Not much else to report from this end. Holding steady. My dad is still alive. My marriage sucks. The meds may have saved my life, but I'm still not enjoying it.

4 Comments:

Anonymous cass said...

Oh, honey. I catch myself in the same cycle far too often - jumping on minor issues, overreacting, or just being so worn out from it all that I can't stand any more. No grand solutions here, but hugs and commiseration coming your way.

3:30 PM  
Blogger Tommie said...

My lack of patience with my daughters (ages 8 and 4) is one of my greatest failings too. I hate that I'm a resentful, snarky mom. I KNOW they deserve better and sadly, my husband is often found to be telling me so, which just ends up pissing me off that much more. Especially when he most certainly is NOT the one to whom they are both clinging, asking for more, more and more of anything and everything I have to give. Please know that you are not alone.

4:03 PM  
Blogger Lorraine said...

You are SO not alone! In fact, trying to avoid this exact problem is at the top of my scheduling tactics. If I can't keep a full roster of get-togethers and baby classes I go bonkers just trying to get through the day.

It does get better, though. By the time my daughter was five or six she was great to hang out with, so much more independent and capable. And now (middle school) she is one of my favorite people to spend time with, honestly.

I was never good at "playing". I didn't want to be the queen or crawl like kitties or anything like that.

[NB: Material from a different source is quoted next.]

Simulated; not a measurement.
{"formula": "Bi2TeSe2", "space_group": "R3m", "property": "effective masses", "method": {"name": "r²SCAN+rVV10 without spin–orbit coupling or phonons, as the bare bands' conductivity masses, averaged over each edge's carriers at 300 K", "program": "The DFT code and BoltzTraP2 26.3.1", "known_error": "In our tests on two lead chalcogenides, of whose gaps spin–orbit coupling takes much, masses without it were about four times the measured ones or more."}, "notes": ["A carrier's mass is the harmonic mean over directions.", "The distance to the next band is the least at one k-point, among the states within 0.1 eV of the edge.", "The remaining notes are on the crystal's structure and ground state.", "The ground state's two gaps alone don't show whether spin–orbit coupling has inverted the bands.", "Without spin–orbit coupling, the gap in r²SCAN+rVV10 of a compound of Pb, Bi or Po can be far wider than the real one, as it is in PbTe and Bi₂Te₃.", "With spin–orbit coupling a gap in r²SCAN+rVV10 is usually too narrow, unless the bands are inverted, so it needn't be nearer the real one than the gap without."], "caution": "Some of these results are doubtful; see the notes after them.", "structure": {"cell": {"a": 4.223, "c": 30.065}, "sites": [["Bi", "3a", 0, 0, 0], ["Bi", "3a", 0, 0, 0.2074], ["Te", "3a", 0, 0, 0.3927], ["Se", "3a", 0, 0, 0.6028], ["Se", "3a", 0, 0, 0.8235]], "relaxed_in": "r²SCAN+rVV10", "starting_structure": "a calculated one from the Materials Project"}, "values": {"electron_mass_mₑ": 0.19, "electron_masses_by_direction_mₑ": {"in the ab plane": 0.15, "along c": 0.45}, "electron_density_of_states_mass_mₑ": 0.19, "effective_density_of_conduction_states_at_300_K_per_cm3": 2.1e+18, "conduction_bottom_at": "Γ", "distance_to_the_next_conduction_band_eV": 0.83, "hole_mass_mₑ": 0.37, "hole_masses_by_direction_mₑ": {"in the ab plane": 0.33, "along c": 0.52}, "hole_density_of_states_mass_mₑ": 0.37, "effective_density_of_valence_states_at_300_K_per_cm3": 5.7e+18, "valence_top_at": "Γ", "distance_to_the_next_valence_band_eV": 0.75}, "ground_state": {"method": "r²SCAN+rVV10", "program": "dft", "energy_above_hull_meV_per_atom": 1, "magnetic_order": "none"}, "notes_on_the_results": {"notes": ["Spin–orbit coupling, which is left out, takes much of HSE06's gap, so the real masses may be far from these, and even several times lighter.", "With spin–orbit coupling HSE06 leaves little or no gap, so the real crystal may be a semimetal without these band edges.", "The remaining notes are on the crystal's structure and ground state.", "Learned potentials relaxed some other structures of this formula and put them higher, and DFT didn't calculate them, so one may still be lower."]}, "run_times": {"this_property": ["r²SCAN+rVV10 single point with band energies, 2 runs (5 atoms, 169 k-points): 16 s (bands at 49 k-points) and 23 s (bands at 84 k-points) on 4 vCPUs (AMD EPYC).", "r²SCAN+rVV10 single point with band energies, 4 runs (5 atoms, 169 k-points): from 14 s (bands at 320 k-points) to 27 s (bands at 258 k-points) on 16 vCPUs, summing to 71 s.", "BoltzTraP2, band interpolation and Boltzmann transport (5 atoms, 2 bands, 552 irreducible k-points): 40 s on 4 vCPUs (AMD EPYC).", "Together these used 24 vCPU-minutes."]}}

It used to piss me off that she would get so angry at me for not wanting to slither on the floor. But now we genuinely enjoy our time together, even just making tea and reading our books at opposite ends of the couch.

I hope you come to that point soon, my dear.

11:34 PM  
Blogger Antropóloga said...

Well, it's not strange to be annoyed. Small children are annoying. Husbands are annoying. But it'd be great if sometimes the annoyance were interrupted by enjoyment.